Thursday, June 20, 2013

On Such Drama in Nature: A mystery play at Forde Lake


Canoeing Forde Lake, a set on Flickr




Canoeing at dusk, with the threat of rain, in a shallow lake full of aquatic plants so thick that, in protest, the canoe refused to glide. And the birdlife -- yes, goldeneyes in the goo goo muck, red-winged blackbirds hovering menacingly overhead at the one moment and looking as if in prayer at another, and flycatchers at the ready but with no flies to catch. Such drama in nature.
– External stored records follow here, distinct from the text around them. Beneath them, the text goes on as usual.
Relaxed crystal structures

Y2PtSe5 (P-3m1), relaxed in r2SCAN+rVV10:
{"group": "P-3m1", "cell": {"a": 3.933, "c": 16.483}, "sites": [["Y", "2d", "1/3", "2/3", 0.3838], ["Pt", "1a", 0, 0, 0], ["Se", "1b", 0, 0, 0.5], ["Se", "2d", "1/3", "2/3", 0.7058], ["Se", "2d", "1/3", "2/3", 0.9275]]}

Y2PtSe5 (Pbam), relaxed in r2SCAN+rVV10:
{"group": "Pbam", "cell": {"a": 8.108, "b": 11.098, "c": 3.932}, "sites": [["Y", "4h", 0.1027, 0.3294, 0.5], ["Pt", "2a", 0, 0, 0], ["Se", "2c", 0, 0.5, 0], ["Se", "4h", 0.1804, 0.0573, 0.5], ["Se", "4g", 0.3778, 0.2941, 0]]}

Y2PtSe5 (C2/m), relaxed in r2SCAN+rVV10:
{"group": "C2/m", "cell": {"a": 13.932, "b": 3.921, "c": 10.015, "beta": 127.22}, "sites": [["Y", "4i", 0.076, 0.5, 0.3791], ["Pt", "2a", 0, 0, 0], ["Se", "2c", 0, 0, 0.5], ["Se", "4i", 0.8949, 0.5, 0.0318], ["Se", "4i", 0.1796, 0, 0.3047]]}

Y2PtSe5 (P21/m), relaxed in r2SCAN+rVV10:
{"group": "P2_1/m", "cell": {"a": 7.97, "b": 3.927, "c": 12.172, "beta": 107.1}, "sites": [["Y", "2e", 0.3054, 0.75, 0.2815], ["Y", "2e", 0.735, 0.75, 0.1207], ["Pt", "2e", 0.7999, 0.25, 0.4514], ["Se", "2e", 0.0414, 0.25, 0.1854], ["Se", "2e", 0.6558, 0.25, 0.9491], ["Se", "2e", 0.3584, 0.25, 0.4917], ["Se", "2e", 0.9343, 0.75, 0.3773], ["Se", "2e", 0.5785, 0.25, 0.2607]]}

Y2PtSe5 (P-1), relaxed in r2SCAN+rVV10:
{"group": "P-1", "cell": {"a": 7.843, "b": 3.988, "c": 12.078, "alpha": 98.9, "beta": 80.96, "gamma": 87.51}, "sites": [["Y", "2i", 0.1664, 0.1585, 0.336], ["Y", "2i", 0.6668, 0.1819, 0.3324], ["Pt", "2i", 0.1769, 0.6844, 0.0003], ["Se", "2i", 0.9659, 0.0718, 0.1399], ["Se", "2i", 0.617, 0.642, 0.153], ["Se", "2i", 0.3063, 0.5234, 0.1554], ["Se", "2i", 0.9003, 0.7035, 0.4031], ["Se", "2i", 0.3946, 0.7088, 0.4164]]}

YSe2 (P21/c), no spin, relaxed in r2SCAN+rVV10:
{"group": "P2_1/c", "cell": {"a": 8.248, "b": 4.059, "c": 8.217, "beta": 90.13}, "sites": [["Y", "4e", 0.2741, 0.2761, 0.1265], ["Se", "4e", 0.6301, 0.2569, 0.1253], ["Se", "4e", 0.0021, 0.8089, 0.12]]}

Y2PtSe5 (P-3), relaxed in r2SCAN+rVV10:
{"group": "P-3", "cell": {"a": 7.283, "c": 36.648}, "sites": [["Y", "2d", "1/3", "2/3", 0.0087], ["Y", "2d", "1/3", "2/3", 0.1638], ["Y", "2d", "1/3", "2/3", 0.2657], ["Y", "2d", "1/3", "2/3", 0.9051], ["Y", "2d", "1/3", "2/3", 0.7469], ["Y", "2c", 0, 0, 0.0772], ["Y", "2c", 0, 0, 0.1805], ["Y", "2c", 0, 0, 0.3211], ["Pt", "2c", 0, 0, 0.4254], ["Pt", "6g", 0.5, 0.0031, 0.4236], ["Se", "6g", 0.3643, 0.3334, 0.0431], ["Se", "6g", 0.3021, -0.0019, 0.129], ["Se", "6g", 0.0248, 0.6633, 0.2151], ["Se", "6g", 0.9777, 0.3482, 0.303], ["Se", "2d", "1/3", "2/3", 0.6142], ["Se", "6g", 0.1691, 0.3304, 0.3871], ["Se", "2d", "1/3", "2/3", 0.4605], ["Se", "6g", 0.3371, 0.1712, 0.4607]]}

Y2PtSe5 (P21/m), relaxed in r2SCAN+rVV10:
{"group": "P2_1/m", "cell": {"a": 12.712, "b": 3.925, "c": 33.728, "beta": 88.09}, "sites": [["Y", "2e", 0.0858, 0.25, 0.0427], ["Y", "2e", 0.4064, 0.25, 0.0424], ["Y", "2e", 0.8992, 0.75, 0.1253], ["Y", "2e", 0.5782, 0.75, 0.1252], ["Y", "2e", 0.0712, 0.25, 0.2123], ["Y", "2e", 0.3919, 0.25, 0.2113], ["Y", "2e", 0.8866, 0.75, 0.2904], ["Y", "2e", 0.5604, 0.75, 0.2906], ["Pt", "2e", 0.1402, 0.25, 0.4278], ["Pt", "2e", 0.3894, 0.75, 0.4221], ["Pt", "2e", 0.6409, 0.25, 0.4205], ["Pt", "2e", 0.8913, 0.75, 0.4261], ["Se", "2e", 0.9265, 0.75, 0.0417], ["Se", "2e", 0.2461, 0.75, 0.042], ["Se", "2e", 0.566, 0.75, 0.0416], ["Se", "2e", 0.7388, 0.25, 0.1257], ["Se", "2e", 0.0581, 0.25, 0.1269], ["Se", "2e", 0.4187, 0.25, 0.1263], ["Se", "2e", 0.9099, 0.75, 0.2095], ["Se", "2e", 0.2311, 0.75, 0.2109], ["Se", "2e", 0.5527, 0.75, 0.2087], ["Se", "2e", 0.7224, 0.25, 0.2933], ["Se", "2e", 0.0369, 0.25, 0.2964], ["Se", "2e", 0.4095, 0.25, 0.2949], ["Se", "2e", 0.306, 0.25, 0.3863], ["Se", "2e", 0.5628, 0.75, 0.3827], ["Se", "2e", 0.8199, 0.25, 0.3864], ["Se", "2e", 0.0652, 0.75, 0.3898], ["Se", "2e", 0.9644, 0.25, 0.4646], ["Se", "2e", 0.2227, 0.75, 0.4633], ["Se", "2e", 0.4692, 0.25, 0.4586], ["Se", "2e", 0.7126, 0.75, 0.4594]]}

Relaxed surfaces of Ti3AlO (Pm-3m)

Miller indices refer to the conventional cell with roughly a = 4.1 Å. A slab's termination, or an adsorbate's site, needn't be the most stable one. Unless it was free, the lattice is the bulk crystal's, which may come from another functional.

A (100) slab (3 Al, 3 O and 9 Ti atoms, net moment 0.6 μB), relaxed in r2SCAN with the first 5 atoms held:
15
Lattice="4.1069 0 0 0 4.1069 0 0 0 24.9672" pbc="T T F"
Al 0 0 11.457
Ti 2.053 2.053 11.457
Ti 2.053 0 13.51
Ti 0 2.053 13.51
O 2.053 2.053 13.51
Al 0 0 7.427
Ti 2.053 2.053 7.405
O 2.053 2.053 9.381
Ti 2.053 0 9.535
Ti 0 2.053 9.535
Al 0 0 15.537
Ti 2.053 2.053 15.553
Ti 2.053 0 17.323
Ti 0 2.053 17.323
O 2.053 2.053 17.754

A (111) slab (5 Al, 5 O and 15 Ti atoms, net moment 8.5 μB), relaxed in r2SCAN with the first 10 atoms held:
25
Lattice="5.808 0 0 2.904 5.0299 0 0 0 25.37" pbc="T T F"
O 5.808 3.353 10.907
Al 0 0 12.092
Ti 2.904 0 12.092
Ti 1.452 2.515 12.092
Ti 4.356 2.515 12.092
O 2.904 1.677 13.278
Ti 1.452 0.838 14.463
Ti 4.356 0.838 14.463
Ti 2.904 3.353 14.463
Al 5.808 3.353 14.463
Al 5.808 3.353 7.256
Ti 1.502 0.867 7.397
Ti 4.306 0.867 7.397
Ti 2.904 3.296 7.397
O 0 0 8.498
Al 2.904 1.677 9.671
Ti 5.808 1.654 9.76
Ti 4.336 4.203 9.76
Ti 7.28 4.203 9.76
O 0 0 15.685
Al 2.904 1.677 16.765
Ti 5.808 1.632 16.909
Ti 4.318 4.214 16.909
Ti 7.298 4.214 16.909
O 5.808 3.353 17.776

It is of the utmost importance that we learn what nature has to teach us, as Adib Taherzadeh points out in The Covenant of Baha'u'llah. Nature is an unfolding life and death drama, a mystery play in its own right. -gw
A painter asked: “Is art a worthy vocation?” ‘Abdu’l-Bahá turning to her impressively, said: “Art is worship.” An actor mentioned the drama, and its influence. “The drama is of the utmost importance.” said ‘Abdu’l-Bahá. “It has been a great educational power in the past; it will be so again.” He described how as a young boy he witnessed the Mystery Play of ‘Alí’s Betrayal and Passion, and how it affected him so deeply that he wept and could not sleep for many nights.